BOB, or MAN on BOAT - Peter Markus

 

 

Publish Date:
June 2008

ISBN: 0-9793123-3-7
ISBN-13: 978-0-9793123-3-5
Price: $13.95


 

"Markus has a remarkable ability to strip life down to its basics, to the point where the metaphors we manufacture as the looking-glass for our existence end up standing in for existence itself. Fish, mud, night and river come to stand in place of family connections as fathers and sons, by giving themselves to fishing, give themselves over to a lone search and to loss.”
—Brian Evenson

"With spare but magical language, Peter Markus weaves a tale with the currents of a river, a family saga that spins through both the depths and the shallows.
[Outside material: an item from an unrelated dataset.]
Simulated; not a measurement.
{"subject": "A step of wet etching: the Ge–O bond of Ge(OH)₃–OSi(OH)₃, attacked in water by HF with H₃O⁺, with 3 further water molecules", "context": "The cluster is a free molecule that stands for one site of SiGe's oxide, with no lattice to hold it. The etchant is met in acidified HF. Clusters and etchants are crossed systematically, so this needn't be a workable etch, and one step's rate isn't a film's etch rate.", "cluster_smiles": "O[Si](O)(O)[O:2][Ge:1]([OH])([OH])[OH]", "etchant_smiles": "[FH:3].[OH3+]", "numbered_atoms": "1 is the centre, 2 leaves it, and 3 or an atom like it attacks. Protons on N, O, S and halogens are free to move, so the names are of the starting forms.", "total_charge": 1, "method": {"search": "A learned potential (OrbMol-v2), with a correction for the solvent that we fitted to DFT, searched at random for the complexes, intermediates and saddles, with protons passing directly or by way of the other molecules. It kept only paths on which the named etchant breaks the named bond, though a water may bind the centre too, and which leave the cluster's other bonds whole. So an attack by another of the molecules, on another bond or on a capping group may be faster. Most of that search ran on a quicker network that we taught to copy the potential, which then refined the lowest. All structures are closed shells, so no path by way of radicals, or of the solid's own electrons and holes, was searched.", "structures_and_vibrations": "B3LYP-D4 in PySCF, in a C-PCM continuum of water with SMD's radii (but at least 2 Å for metals), then converged the lowest candidates, followed each saddle downhill to both its ends by relaxations in short steps, and gave the vibrations, by differences of its forces. Its basis is def2-SVP on H to F, and def2-TZVP on heavier atoms without the main groups' f functions, with diffuse functions on N, chalcogens and halogens. Every structure, vibration and energy here is from DFT or beyond. B3LYP-D4 can misjudge two unlike saddles by 30 kJ/mol against ωB97M-V, so one that it passed over may be lower in that method.", "energies": "Final energies are single points by PySCF, in the def2-TZVPD basis with density fitting, in SMD's continuum of water at 25 °C, with SMD18's radii for Br and I and at least 2 Å for each metal. Elements past Kr have def2's scalar-relativistic core potentials, and there is no other relativity, no spin–orbit coupling and no counterpoise correction. The second continuum is C-PCM, with 1.2 times the van der Waals radii (1.32 Å for H, and at least 2.4 Å for metals) and no surface tensions. The values in a vacuum are on the same structures. There most ions with two or more negative charges don't bind their last electrons, which only the basis holds in. CCSD(T) is a composite estimate of its basis limit in a vacuum, with ωB97M-V's solvation energy added: Hartree–Fock in quadruple zeta, MP2's correlation extrapolated from triple and quadruple zeta (both by PySCF), and Psi4's DLPNO-CCSD(T) less its local MP2 in triple zeta, with its normal cut-offs, but for a tight one on pairs and looser ones on triples. The bases are jun-cc-pV(n+d)Z for H, B to F and Al to Cl, cc-pwCVnZ for the d block, and aug-cc-pwCVnZ less its highest diffuse shell for the heavier p block, with core potentials from Cu on. The d block's outer cores and the heavier p block's d shells are correlated, and other cores are frozen. On 14 small reactions of ours, the local approximation was 0.014 eV (0.6% of their mean size) from canonical CCSD(T) on average, and at most 0.04 eV (3%), and bound every complex a little too weakly.", "charges_and_bond_orders": "Charges, Wiberg's bond orders (both in intrinsic atomic orbitals) and frontier levels are ωB97M-V's in SMD. Atoms are numbered by their lines in that point's own structure, and angles are in degrees.", "free_energies": "A free energy adds to each method's energy the zero-point and thermal terms of a rigid rotor and harmonic oscillator, with Grimme's free-rotor entropy for soft modes, at 1 mol/L. Each state is the lowest arrangement that was found for it, with no symmetry number or entropy of conformers, so values are for one bond. Changes of conformer and of hydrogen bonds, the moves of protons away from an intermediate's centre or within the reactants' and products' complexes, and a metal's uptake of water are all taken to be fast.", "barriers_and_rates": "The barrier is the largest rise in free energy along the path, from the separate reactants, their complex, or any intermediate that is reached before that rise's top. B3LYP-D4, with estimated thermal terms, judges which minima off the path are so reached, and in a few cases in 1,000 a near tie there changes the barrier by 10 to 40 kJ/mol. Rates are Eyring's, with no tunnelling or recrossing. The continuum is that of pure water at 25 °C at every temperature, which is a rough stand-in for a hot or concentrated bath, and its own entropy is counted in the energy. Bringing molecules together costs a gas's entropy here, so a barrier from the separate reactants probably grows too fast with temperature, by roughly 15 kJ/mol in 100 K, and these rates give no reliable activation energy."}, "known_errors": "These calculations missed their check against measurements, in every method. On 31 measured rates of molecules in water, ωB97M-V's barriers are 14 kJ/mol (18%) off on average, which is over a hundredfold in rate. It orders 50 of 53 clearly different pairs of molecules' rates rightly, but its differences are about as far off as the measured ones are large. Against 19 etch rates of Si, Ge and their compounds, each taken as one site's barrier, it's 29 kJ/mol (31%) off, and orders only 16 of 21 clear pairs rightly, so it doesn't predict selectivities. Its 22 activation energies are 30 kJ/mol (51%) too low on average. No molecule tested an oxidation, fluoride's attack on Si, or any bond of Si or Ge but Si–O, and nothing tested HfO₂, ZrO₂, a low-k film or any III–V compound but AlN. In our own tests, three new searches in place of the one, with a slightly earlier way of choosing the path, moved 102 barriers by 4 kJ/mol (6%) on average, 13 of them by over 10, and by at most 26. Converging and vibrating the structures again in a triple-zeta basis on every atom moved 21 smaller cases' barriers by 1.2 kJ/mol (1.4%) on average, and by at most 4. The forces leave out the grid's response. Adding it, on a finer grid, moved 34 structures' free energies by 0.3 kJ/mol on average (0.4% of a typical barrier), and by at most 3.", "separate_reactants": {"about": "The zero of every level is the cluster alone at 1 mol/L, and the etchant together with its waters at 1 mol/L, each in the continuum. That leaves out the coming together of HF and H₃O⁺ from a dilute bath, whose free energy is +21 kJ/mol by ωB97M-V at 1 mol/L, from three waters round each.", "cluster": {"centre": "Ge6", "centre's_charge": 1.81, "centre's_neighbours": [{"atoms": "Ge6–O5", "group": "O(Si), which leaves", "length_ang": 1.778, "bond_order": 0.7, "charge": -0.99, "hydrogen_bonds_accepted": 0}, {"atoms": "Ge6–O7", "group": "OH", "length_ang": 1.766, "bond_order": 0.79, "charge": -0.86, "hydrogen_bonds_accepted": 0, "angle_from_the_leaving_atom": 111}, {"atoms": "Ge6–O8", "group": "OH", "length_ang": 1.774, "bond_order": 0.78, "charge": -0.88, "hydrogen_bonds_accepted": 0, "angle_from_the_leaving_atom": 108}, {"atoms": "Ge6–O9", "group": "OH", "length_ang": 1.766, "bond_order": 0.79, "charge": -0.86, "hydrogen_bonds_accepted": 0, "angle_from_the_leaving_atom": 111}], "highest_filled_eV": -11.468, "lowest_empty_eV": 0.37}, "etchant_with_its_waters": {"molecules": "HF + H₃O⁺ + 3 H₂O", "highest_filled_eV": -12.274, "imaginary_modes_counted_as_real_per_cm": ["30i"]}}, "mechanism": "associative: the centre takes a new group, and the bond breaks afterwards", "lowest_path_found": [{"point": "the reactants' complex", "molecules": "GeSiH₆O₇ + HF + H₃O⁺ + 3 H₂O", "free_energy_at_25_C_kJ_per_mol": {"ωB97M-V": 24.5, "PBE0-D3(BJ)": 17.9, "r²SCAN-D4": 18.8, "LC-ωPBE-D3(BJ)": 27.6, "ωB97M-V in C-PCM": 29.3}, "energy_without_thermal_terms_by_ωB97M-V_kJ_per_mol": -57.6, "centre": "Ge6", "centre's_charge": 1.82, "centre's_neighbours": [{"atoms": "Ge6–O5", "group": "O(Si), which leaves", "length_ang": 1.761, "bond_order": 0.72, "charge": -0.97, "hydrogen_bonds_accepted": 0}, {"atoms": "Ge6–O7", "group":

In Bob, or Man on Boat, recollections rise from the muddy river bed to be illuminated by starshine on the surface, only to be lost once more in the river mists that mingle with the wind-scattered ashes of a dead man, and finally, to sink again to the bottom. Like the voice of the narrator, Markus uses words that “skip across the surface like a stone”, but take the reader to the depths of longing and loss, myth and memory."
—Pamela Ryder

“In Bob, or Man on Boat, Peter Markus creates an obsessive (and obsessively rendered) song about a man, a boat, and a fish—a contemporary retelling of Moby Dick.”
— Michael Kimball

“Peter Markus, who wrote of brotherhood with rare wisdom and purity of style in the linked stories of The Singing Fish, now trains his extraordinary powers on the heartaching relationship between fathers and sons with even more enchanting results. Bob, or Man on Boat is a marvel of thrillingly limpid prose—a profound and unforgettable first novel.”
—Gary Lutz

"In an unforeseeable counterpoint to Heraclitus’ dictum 'No man steps in the same river twice', Peter Markus offers the opposite wisdom: the river is always the same river, and we who step in it become the river, become the same. Only an innocent eye can see the river so. Only an innocent eye can see that in its muddy depths the river hides a secret whose nature is to be continually revealed. Here, in this river-world, where every character with a name is named Bob, where men turn into fish, where fish turn into men, where magic works darkly in the mud, where boys turn into their fathers, where dreams reveal the world, where the stars swim in the sky’s river, where hands are covered in fish scales, where the river sings to us of our origins and of our ends, to see is to baptize the mind in the river. Markus’ world is not old because it never ceased living in wonder. It is a mythic world and ever-new. When Markus sings his voice is chorus. Melville’s Ahab is in there. So is Hawthorne. So are the Brothers Grimm. So are Faulkner and Jung. But those voices return to, and harmonize with, some deeper, more sonorous Anonymity, that bodiless voice which utters every story, whose voice is itself a river, and who chooses, among countless thousands, one humble mouth to sing its story through. That voice is spoken for us by Peter Markus. And this novel is one of those songs."
—Dan Beachy-Quick

"Peter Markus gives himself a handful of humble words and, with them, makes a mesmeric song, a drug you can’t wait to slip into. His Bob—son of a hot metal man, mud man, dirty rat—beguiles the fish, the stars. I bet he’ll beguile you, too."
—Noy Holland




Peter Markus is the author of three short books of short-short fiction, Good, Brother (AWOL Press/reissued by Calamari Press), The Moon is a Lighthouse (New Michigan Press), and The Singing Fish (Calamari Press). His work has been published in a number of anthologies, including New Sudden Fiction (Norton), Fiction Gallery (Bloomsbury), Sudden Stories (Mammoth Books), and PP/FF: An Anthology (Starcherone Books). His stories have appeared widely in such journals as Black Warrior Review, Chicago Review, Massachusetts Review, Northwest Review, New Orleans Review, Quarterly West, 3rd Bed, Denver Quarterly, Third Coast, Willow Springs, Seattle Review, Post Road, New York Tyrant, Sleeping Fish, Verse, Another Chicago Magazine, Unsaid, Dislocate, among many others. He lives in Trenton, Michigan, with his wife and two kids and is the Senior Writer with the InsideOut Literary Arts Project of Detroit.